[What is being asked]
Which lines below hold the word "density"? Copy all of them.

Stored items

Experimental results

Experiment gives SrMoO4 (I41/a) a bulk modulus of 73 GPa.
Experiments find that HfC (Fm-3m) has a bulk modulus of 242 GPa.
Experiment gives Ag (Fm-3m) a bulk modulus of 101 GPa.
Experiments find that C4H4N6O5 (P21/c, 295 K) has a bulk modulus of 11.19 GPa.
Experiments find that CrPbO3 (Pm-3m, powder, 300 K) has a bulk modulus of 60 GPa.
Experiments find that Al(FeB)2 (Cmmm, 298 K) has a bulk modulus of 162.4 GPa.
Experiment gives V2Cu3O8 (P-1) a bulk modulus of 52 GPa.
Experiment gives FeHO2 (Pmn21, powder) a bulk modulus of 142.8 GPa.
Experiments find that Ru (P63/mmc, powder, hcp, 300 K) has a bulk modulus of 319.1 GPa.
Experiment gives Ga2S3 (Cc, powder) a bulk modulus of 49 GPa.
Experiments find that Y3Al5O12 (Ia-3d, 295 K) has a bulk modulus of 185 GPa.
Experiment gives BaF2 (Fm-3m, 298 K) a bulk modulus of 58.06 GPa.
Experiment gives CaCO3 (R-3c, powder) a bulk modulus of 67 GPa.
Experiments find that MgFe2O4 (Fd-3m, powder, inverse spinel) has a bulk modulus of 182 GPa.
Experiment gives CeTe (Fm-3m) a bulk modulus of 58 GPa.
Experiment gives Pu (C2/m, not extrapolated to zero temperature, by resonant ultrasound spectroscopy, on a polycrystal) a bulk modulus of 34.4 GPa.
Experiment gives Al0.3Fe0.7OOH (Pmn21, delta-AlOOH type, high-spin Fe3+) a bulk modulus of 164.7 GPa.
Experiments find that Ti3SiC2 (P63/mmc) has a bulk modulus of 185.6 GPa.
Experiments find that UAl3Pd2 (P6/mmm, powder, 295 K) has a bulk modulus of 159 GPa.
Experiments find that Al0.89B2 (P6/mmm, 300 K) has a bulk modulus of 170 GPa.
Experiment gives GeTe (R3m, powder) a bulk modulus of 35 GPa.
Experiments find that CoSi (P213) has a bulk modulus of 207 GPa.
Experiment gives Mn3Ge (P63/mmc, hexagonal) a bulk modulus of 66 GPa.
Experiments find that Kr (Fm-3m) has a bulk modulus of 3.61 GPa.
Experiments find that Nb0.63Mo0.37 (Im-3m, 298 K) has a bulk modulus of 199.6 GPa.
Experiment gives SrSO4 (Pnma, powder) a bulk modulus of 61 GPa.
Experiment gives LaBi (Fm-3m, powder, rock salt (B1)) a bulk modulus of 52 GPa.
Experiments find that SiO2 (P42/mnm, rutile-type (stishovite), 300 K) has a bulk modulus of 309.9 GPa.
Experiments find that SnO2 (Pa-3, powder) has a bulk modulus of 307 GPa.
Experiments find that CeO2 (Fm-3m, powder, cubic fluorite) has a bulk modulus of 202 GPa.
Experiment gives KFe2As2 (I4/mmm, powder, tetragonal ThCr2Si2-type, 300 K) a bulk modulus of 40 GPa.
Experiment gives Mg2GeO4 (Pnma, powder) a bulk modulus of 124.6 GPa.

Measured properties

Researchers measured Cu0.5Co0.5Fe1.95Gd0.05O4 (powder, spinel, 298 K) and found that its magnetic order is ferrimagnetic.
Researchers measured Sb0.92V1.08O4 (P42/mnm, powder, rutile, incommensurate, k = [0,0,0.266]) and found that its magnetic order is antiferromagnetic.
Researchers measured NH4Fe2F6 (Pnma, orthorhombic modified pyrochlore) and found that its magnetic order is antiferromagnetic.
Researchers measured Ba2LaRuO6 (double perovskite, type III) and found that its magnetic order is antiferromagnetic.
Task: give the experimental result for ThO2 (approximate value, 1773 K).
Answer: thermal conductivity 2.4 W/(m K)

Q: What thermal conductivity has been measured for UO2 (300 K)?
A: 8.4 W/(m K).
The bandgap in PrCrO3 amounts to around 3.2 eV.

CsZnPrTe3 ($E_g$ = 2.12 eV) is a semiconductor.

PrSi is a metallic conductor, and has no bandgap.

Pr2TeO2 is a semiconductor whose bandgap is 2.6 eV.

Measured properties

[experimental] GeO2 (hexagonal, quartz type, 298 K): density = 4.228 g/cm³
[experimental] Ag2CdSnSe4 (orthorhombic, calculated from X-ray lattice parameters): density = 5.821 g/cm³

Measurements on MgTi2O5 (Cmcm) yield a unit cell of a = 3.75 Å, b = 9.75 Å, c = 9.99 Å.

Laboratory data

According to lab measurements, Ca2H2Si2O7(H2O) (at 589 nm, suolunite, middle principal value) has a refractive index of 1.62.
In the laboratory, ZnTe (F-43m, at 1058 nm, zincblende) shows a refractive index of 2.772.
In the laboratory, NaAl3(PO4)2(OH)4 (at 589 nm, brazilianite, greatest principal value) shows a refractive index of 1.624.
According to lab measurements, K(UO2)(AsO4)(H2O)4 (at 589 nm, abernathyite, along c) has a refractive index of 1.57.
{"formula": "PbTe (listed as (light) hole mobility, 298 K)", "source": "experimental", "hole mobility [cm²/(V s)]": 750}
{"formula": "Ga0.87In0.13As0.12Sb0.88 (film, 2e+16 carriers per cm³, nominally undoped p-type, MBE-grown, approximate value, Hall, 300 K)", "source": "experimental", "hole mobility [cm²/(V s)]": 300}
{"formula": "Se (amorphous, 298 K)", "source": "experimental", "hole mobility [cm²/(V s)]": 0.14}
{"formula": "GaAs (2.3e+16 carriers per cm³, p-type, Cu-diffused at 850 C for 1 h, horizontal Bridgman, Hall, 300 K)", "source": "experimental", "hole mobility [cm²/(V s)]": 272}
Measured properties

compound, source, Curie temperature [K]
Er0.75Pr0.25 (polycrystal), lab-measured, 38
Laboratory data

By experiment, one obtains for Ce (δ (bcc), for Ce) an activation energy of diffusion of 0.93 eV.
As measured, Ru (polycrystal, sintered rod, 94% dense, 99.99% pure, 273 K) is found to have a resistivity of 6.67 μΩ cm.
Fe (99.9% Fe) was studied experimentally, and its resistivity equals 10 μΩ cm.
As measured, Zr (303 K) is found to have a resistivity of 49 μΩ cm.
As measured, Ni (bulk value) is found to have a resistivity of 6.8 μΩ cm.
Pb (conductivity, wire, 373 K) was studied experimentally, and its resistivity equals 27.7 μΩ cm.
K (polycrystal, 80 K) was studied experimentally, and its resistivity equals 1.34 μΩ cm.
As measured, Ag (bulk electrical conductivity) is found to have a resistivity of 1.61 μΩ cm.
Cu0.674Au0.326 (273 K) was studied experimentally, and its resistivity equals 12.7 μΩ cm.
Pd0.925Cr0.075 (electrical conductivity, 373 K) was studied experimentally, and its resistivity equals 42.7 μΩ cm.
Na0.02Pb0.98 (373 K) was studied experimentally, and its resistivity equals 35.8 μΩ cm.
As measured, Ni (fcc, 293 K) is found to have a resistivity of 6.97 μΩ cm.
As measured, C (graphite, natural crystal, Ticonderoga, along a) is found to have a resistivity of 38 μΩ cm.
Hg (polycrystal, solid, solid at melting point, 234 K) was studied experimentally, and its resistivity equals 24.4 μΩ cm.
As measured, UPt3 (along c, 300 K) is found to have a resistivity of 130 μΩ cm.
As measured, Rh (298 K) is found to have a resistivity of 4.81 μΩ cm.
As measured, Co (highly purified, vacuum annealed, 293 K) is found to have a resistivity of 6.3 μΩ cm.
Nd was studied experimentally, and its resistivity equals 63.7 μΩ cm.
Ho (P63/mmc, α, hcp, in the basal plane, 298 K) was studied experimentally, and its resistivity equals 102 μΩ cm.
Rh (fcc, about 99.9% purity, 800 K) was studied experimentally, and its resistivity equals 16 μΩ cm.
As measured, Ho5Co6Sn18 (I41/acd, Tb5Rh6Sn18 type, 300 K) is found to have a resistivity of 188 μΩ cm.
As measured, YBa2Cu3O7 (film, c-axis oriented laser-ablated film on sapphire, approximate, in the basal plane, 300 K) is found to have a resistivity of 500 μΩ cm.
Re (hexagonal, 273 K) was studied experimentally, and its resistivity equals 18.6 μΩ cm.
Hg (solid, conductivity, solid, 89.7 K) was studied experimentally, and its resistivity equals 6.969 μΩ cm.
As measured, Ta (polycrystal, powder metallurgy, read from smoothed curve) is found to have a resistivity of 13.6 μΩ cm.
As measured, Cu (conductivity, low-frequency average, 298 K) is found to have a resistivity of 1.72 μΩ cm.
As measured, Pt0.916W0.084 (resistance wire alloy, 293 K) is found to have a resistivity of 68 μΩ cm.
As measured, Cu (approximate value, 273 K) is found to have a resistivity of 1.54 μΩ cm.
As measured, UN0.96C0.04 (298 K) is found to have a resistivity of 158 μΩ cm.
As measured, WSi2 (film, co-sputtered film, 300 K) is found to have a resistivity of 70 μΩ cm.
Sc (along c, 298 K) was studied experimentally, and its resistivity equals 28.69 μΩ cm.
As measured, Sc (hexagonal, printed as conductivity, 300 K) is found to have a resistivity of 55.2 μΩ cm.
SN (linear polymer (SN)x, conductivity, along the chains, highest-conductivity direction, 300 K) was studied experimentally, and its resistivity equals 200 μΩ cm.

[Exercise output]
[experimental] GeO2 (hexagonal, quartz type, 298 K): density = 4.228 g/cm³
[experimental] Ag2CdSnSe4 (orthorhombic, calculated from X-ray lattice parameters): density = 5.821 g/cm³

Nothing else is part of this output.